YELLOWKNIFE - Filmmaker Becky Bristow is bringing her latest film, Dog Gone Addiction, to the NWT.

She said she believes the audience in Northwest Territories will enjoy the film, which follows three women during the Yukon Quest, a 1,000 mile-long dogsled race.

NNSL Photo/Graphic

Becky Bristow is bringing her latest documentary to Northwest Territories in the coming weeks for two showings. - photo courtesy of Carsten Thies

Bristow, of Revelstoke, BC, spent some time in Yukon in the winter of 2004 where she single-handedly filmed the journey of these women.

"I wanted to make a film that was inspiring to other women, and I just found out about Michelle Phillips running the quest that year," she said. "She was inspiring to me so I went up there and I was going to shoot her running the race and training and gearing up for the race."

She met two other women, Agata Franczak and Kelley Griffin, who also fit in with her plans. Franczak is a Polish woman who moved to Canada to run dogs, and Griffin is a mushing veteran.

"I wanted to get her perspective having had run it several times before," she said of Griffin.

She filmed the documentary during February 2004. The filming took about 13 days - the time it took for the women to finish the race, which began in Fairbanks and ended in Whitehorse.

"No one's ever done it in less than 10 days and then some people take up to 16," she said.

This is Bristow's second film, which she made under the name of her documentary production company, Wild Soul Creations.

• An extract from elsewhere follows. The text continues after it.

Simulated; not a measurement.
{"formula": "Y6PdAs2Se3", "space_group": "C2/m", "property": "relaxed structure and formation energy", "method": {"name": "r²SCAN", "program": "dft", "known_error": "On compounds other than oxides and halides in our tests, it missed measured formation enthalpies by 0.06 eV per atom and volumes by 1.6% on average. Its competing phases and elements may have used any of our builds. Put on one zero, their energies agreed within 0.13 meV per atom in nine of ten, but about one magnetic run in fifty ended in another state."}, "notes": ["A learned potential took the relaxation's first steps, and DFT finished it. No distortion of lower symmetry was looked for, except any that an order of spins or orbitals brings, so the crystal may be unstable against one.", "The hull is built from a list of measured and predicted phases of these elements, in the same method. Most of those were relaxed by a learned potential and then loosely by DFT, which in a few left the potential's cell as it was.", "In our tests the cohesive energies of 22 transition metals missed by 0.4 eV per atom on average, and a compound carries its elements' errors in proportion.", "The states at the Fermi level are averaged over about 0.1 eV.", "A label such as Y1 counts that element's sites, in the structure's order.", "Our list of phases has no other structure of this formula, so none was compared."], "values": {"formation_energy_eV_per_atom": -1.777, "energy_above_hull_meV_per_atom": 39, "cohesive_energy_eV_per_atom": 5.29, "band_gap_eV": 0.0, "states_at_fermi_level_per_eV_per_atom": 0.49, "unenhanced_sommerfeld_coefficient_mJ_per_K2_per_mol_of_atoms": 1.16, "density_g_per_cm3": 5.83, "volume_Å3_per_atom": 24.37, "magnetic_order": "none", "dimensions_of_bonding": 3, "is_polar": false, "nearest_neighbours_Å": {"Y–Pd": 2.83, "Y–As": 2.84, "Y–Se": 2.9}, "neighbours": {"Y1": "2 As at 2.86 Å, 1 Pd at 2.88 Å and 3 Se (1 at 2.90 and 2 at 2.95 Å)", "Y2": "3 As (2 at 2.84 and 1 at 2.86 Å) and 3 Se (2 at 2.93 and 1 at 2.97 Å) [YAs₃Se₃ octahedron]", "Y3": "2 Pd at 2.83 Å, 1 As at 2.88 Å and 3 Se (2 at 2.96 and 1 at 2.98 Å)", "Pd": "6 Y (4 at 2.83 and 2 at 2.88 Å) [octahedron]", "As": "6 Y (2 at 2.84, 3 at 2.86 and 1 at 2.88 Å)", "Se1 and Se2": "6 Y at 2.90 to 2.98 Å"}, "shortest_distances_of_other_pairs_Å": {"Y–Y": 3.94}, "lowest_mixture_of_other_formulas": [{"formula": "Y2AsSe", "space_group": "R-3m", "share_of_atoms": 0.667, "formation_energy_eV_per_atom": -1.984, "structure_is_by_analogy": true}, {"formula": "Y6PdSe5", "space_group": "C2/m", "share_of_atoms": 0.2, "formation_energy_eV_per_atom": -1.854, "structure_is_from": "Alexandria"}, {"formula": "YPd", "space_group": "Cmcm", "share_of_atoms": 0.133, "formation_energy_eV_per_atom": -0.921, "structure_is_from": "the Materials Project"}], "energy_above_that_mixture_meV_per_atom": 39}, "structure": {"cell": {"a": 17.972, "b": 4.066, "c": 8.241, "beta": 103.83}, "sites": [["Y", "4i", 0.1651, 0, 0.0885], ["Y", "4i", 0.1698, 0, 0.5757], ["Y", "4i", 0.4987, 0, 0.76], ["Pd", "2a", 0, 0, 0], ["As", "4i", 0.3337, 0, 0.6671], ["Se", "2c", 0, 0, 0.5], ["Se", "4i", 0.331, 0, 0.1685]], "relaxed_in": "r²SCAN", "before_relaxation": {"source": "a calculated one from the Alexandria database", "space_group": "C2/m", "cell": {"a": 17.983, "b": 4.084, "c": 8.271, "beta": 103.76}, "sites": [["Y", "4i", 0.1656, 0, 0.0891], ["Y", "4i", 0.1698, 0, 0.5766], ["Y", "4i", 0.4987, 0, 0.7564], ["Pd", "2a", 0, 0, 0], ["As", "4i", 0.334, 0, 0.6672], ["Se", "2c", 0, 0, 0.5], ["Se", "4i", 0.3315, 0, 0.1679]]}}, "notes_on_the_results": {"notes": ["Through its 2 As and 3 Se, Y1 shares edges with 8 Y, and corners with 9 Y (Y–As/Se–Y 87 to 179°). Through its 3 As and 3 Se, Y2 shares edges with 12 Y, and corners with 6 Y (Y–As/Se–Y 179 to 180°). Through its 1 As and 3 Se, Y3 shares edges with 5 Y, and corners with 10 Y (Y–As/Se–Y 87 to 180°). That count leaves out Pd.", "The formation energy is relative to hcp Y (ferromagnetic in r²SCAN, unlike the real metal; the moments lower that metal by about 40 meV per Y atom), fcc Pd (ferromagnetic in r²SCAN, unlike the real metal; the moments lower that metal by about 10 meV per Pd atom), black As (not its usual form) and trigonal Se.", "No lower state came from starting with parallel or opposed spins."]}, "run_times": {"relaxation_and_ground_state": ["The learned potential PET-MAD, first guess at the structure, which DFT may not use (12 atoms): 10 s on 4 vCPUs (Intel Xeon).", "r²SCAN single point, 4 runs (12 atoms): from 21 s (135 k-points, light settings) to 26 s (36 k-points, spin-polarised) on 4 vCPUs (AMD EPYC), summing to 90 s.", "r²SCAN single point, 9 runs: from 12 s (12 atoms, 135 k-points, spin-polarised, light settings) to 65 s (24 atoms, 72 k-points, spin-polarised, light settings) on 16 vCPUs (AMD EPYC), summing to 3.7 min.", "r²SCAN relaxation (12 atoms, 135 k-points, 5 steps): 16 s on 16 vCPUs (AMD EPYC).", "r²SCAN single point with band energies (12 atoms, 160 k-points, bands at 225 k-points): 18 s on 16 vCPUs (AMD EPYC).", "Together these used 75 vCPU-minutes."]}}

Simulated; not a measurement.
{"series": "Binding of CH₂N₅⁻, to give In(III) with n × 5-aminotetrazolate, at a net charge of +3 − n", "what_changes": "the number of ligands, n", "about": "These values are gathered from the members' own records, and the series may have further members that aren't given here. A pair of members is compared in the methods that have both. The methods disagree on it if two put it in opposite orders, each by more than any stated margin, and it's otherwise too close to tell if one is within that margin. Signs are counted likewise. A percentage is null where the mean size is within the margin. Agreement between methods doesn't show that they're right.", "quantities": [{"quantity": "log₁₀ K of binding, with 12 outer waters", "methods_and_checks": ["Single points in def2-TZVPD and SMD water, with any CCSD(T) near its basis limit, on B3LYP-D4's structures and vibrations of the lowest forms that a learned potential proposed, at 25 °C. Any CCSD(T) has ωB97M-V's outer waters. All methods share their arrangements, which scatter by about 6 kJ/mol a solute, so small differences between members may be chance. Against 287 binding constants that were measured, or follow from measured constants, ωB97M-V's values with 12 outer waters were 1.8 powers of ten off on average (52% of their mean size), with a mean error of +0.6. The other methods' average misses were: PBE0-D3(BJ) 2.2, r²SCAN-D4 1.9, CCSD(T) 2.3 (on 87). Between like-charged cases that differ only in the ion or the ligand, the 938 changes were off by 89% of their measured mean size, and 88% of the 490 of a power of ten or more had the right sign. Within one oxidation state, the 929 changes were off by 90% of their measured mean size, and 88% of the 481 of a power of ten or more had the right sign. The check of ωB97M-V, whose marks were 2 powers of ten, 50% and 85%, was missed."], "members": [{"member": "n = 1", "note": "[In(H₂O)₆]³⁺ + CH₂N₅⁻ ⇌ [In(CH₃N₅)(OH)(H₂O)₄]²⁺ + H₂O.", "ωB97M-V": 5.3, "PBE0-D3(BJ)": 5.7, "r²SCAN-D4": 6.0, "CCSD(T)": 4.6}, {"member": "n = 2", "note": "[In(CH₃N₅)(OH)(H₂O)₄]²⁺ + CH₂N₅⁻ ⇌ [In(CH₂N₅)(CH₃N₅)(OH)(H₂O)₃]⁺ + H₂O.", "ωB97M-V": 3.9, "PBE0-D3(BJ)": 2.9, "r²SCAN-D4": 2.9}], "agreement": {"margin": 0.5, "all methods": {"on_each_member's_sign": {"agree": 2, "disagree": 0}, "on_each_pair's_order": {"agree": 1, "disagree": 0}}, "PBE0-D3(BJ) against ωB97M-V": {"on_each_member's_sign": {"agree": 2, "disagree": 0}, "on_each_pair's_order": {"agree": 1, "disagree": 0}, "mean_difference": -0.3, "mean_absolute_difference_as_percent_of_the_mean_size": 15.2, "mean_absolute_difference_in_changes_between_members_as_percent_of_their_mean_size": 100.0}, "r²SCAN-D4 against ωB97M-V": {"on_each_member's_sign": {"agree": 2, "disagree": 0}, "on_each_pair's_order": {"agree": 1, "disagree": 0}, "mean_difference": -0.15, "mean_absolute_difference_as_percent_of_the_mean_size": 18.5, "mean_absolute_difference_in_changes_between_members_as_percent_of_their_mean_size": 121.4}}}, {"quantity": "log₁₀ K of binding, with no outer waters", "methods_and_checks": ["Single points in def2-TZVPD and SMD water, with any CCSD(T) near its basis limit, on B3LYP-D4's structures and vibrations of the lowest forms that a learned potential proposed, at 25 °C. Against 287 binding constants that were measured, or follow from measured constants, ωB97M-V's values with no outer waters were 8.1 powers of ten off on average (232% of their mean size), with a mean error of +8.0. The other methods' average misses were: PBE0-D3(BJ) 8.8, r²SCAN-D4 8.8, LC-ωPBE-D3(BJ) 8.8, CCSD(T) 9.5 (on 126). Between like-charged cases that differ only in the ion or the ligand, the 938 changes were off by 154% of their measured mean size, and 94% of the 490 of a power of ten or more had the right sign. Within one oxidation state, the 929 changes were off by 153% of their measured mean size, and 94% of the 481 of a power of ten or more had the right sign. The check of ωB97M-V, whose marks were 2 powers of ten, 50% and 85%, was missed."], "members": [{"member": "n = 1", "note": "[In(H₂O)₆]³⁺ + CH₂N₅⁻ ⇌ [In(CH₃N₅)(OH)(H₂O)₄]²⁺ + H₂O.", "ωB97M-V": 12.1, "PBE0-D3(BJ)": 13.8, "r²SCAN-D4": 13.5, "LC-ωPBE-D3(BJ)": 13.8, "CCSD(T)": 11.4}, {"member": "n = 2", "note": "[In(CH₃N₅)(OH)(H₂O)₄]²⁺ + CH₂N₅⁻ ⇌ [In(CH₂N₅)(CH₃N₅)(OH)(H₂O)₃]⁺ + H₂O.", "ωB97M-V": 6.8, "PBE0-D3(BJ)": 7.6, "r²SCAN-D4": 6.8, "LC-ωPBE-D3(BJ)": 7.4}], "agreement": {"margin": 0.5, "all methods": {"on_each_member's_sign": {"agree": 2, "disagree": 0}, "on_each_pair's_order": {"agree": 1, "disagree": 0}}, "PBE0-D3(BJ) against ωB97M-V": {"on_each_member's_sign": {"agree": 2, "disagree": 0}, "on_each_pair's_order": {"agree": 1, "disagree": 0}, "mean_difference": 1.25, "mean_absolute_difference_as_percent_of_the_mean_size": 13.2, "mean_absolute_difference_in_changes_between_members_as_percent_of_their_mean_size": 17.0}, "r²SCAN-D4 against ωB97M-V": {"on_each_member's_sign": {"agree": 2, "disagree": 0}, "on_each_pair's_order": {"agree": 1, "disagree": 0}, "mean_difference": 0.7, "mean_absolute_difference_as_percent_of_the_mean_size": 7.4, "mean_absolute_difference_in_changes_between_members_as_percent_of_their_mean_size": 26.4}, "LC-ωPBE-D3(BJ) against ωB97M-V": {"on_each_member's_sign": {"agree": 2, "disagree": 0}, "on_each_pair's_order": {"agree": 1, "disagree": 0}, "mean_difference": 1.15, "mean_absolute_difference_as_percent_of_the_mean_size": 12.2, "mean_absolute_difference_in_changes_between_members_as_percent_of_their_mean_size": 20.8}}}, {"quantity": "the product's shortest bond from the centre to that ligand, in Å", "methods_and_checks": ["B3LYP-D4 in C-PCM water, with no outer waters."], "members": [{"member": "n = 1", "note": "In [In(CH₃N₅)(OH)(H₂O)₄]²⁺.", "B3LYP-D4": 2.227}, {"member": "n = 2", "note": "In [In(CH₂N₅)(CH₃N₅)(OH)(H₂O)₃]⁺.", "B3LYP-D4": 2.2}]}]}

The first was an adventure documentary filmed in Russia, which won her several awards including the best independent film award at the Rossland Film Festival in 2004.

Dog Gone Addiction was the runner up in the Wanaka Mountain Film Festival.

During her time in Northwest Territories in the upcoming weeks, Bristow will show Dog Gone Addiction in Yellowknife and in Fort Smith.

She said she chose Yellowknife as one of her stops because the Dogsled Symposium will be going on.

"It's really fun for me to show this film to that crowd because they seem to appreciate it and understand it," she said. "I wanted to show it to that crowd, and I also have never been to the NWT at all and I wanted to see it."

She plans on paddling on the Slave River while she is in Fort Smith.

The Yellowknife screening will take place on Friday, Aug. 17 at the Explorer Hotel, and the Fort Smith showing will take place at the Northern Life Museum on Tuesday, Aug. 21.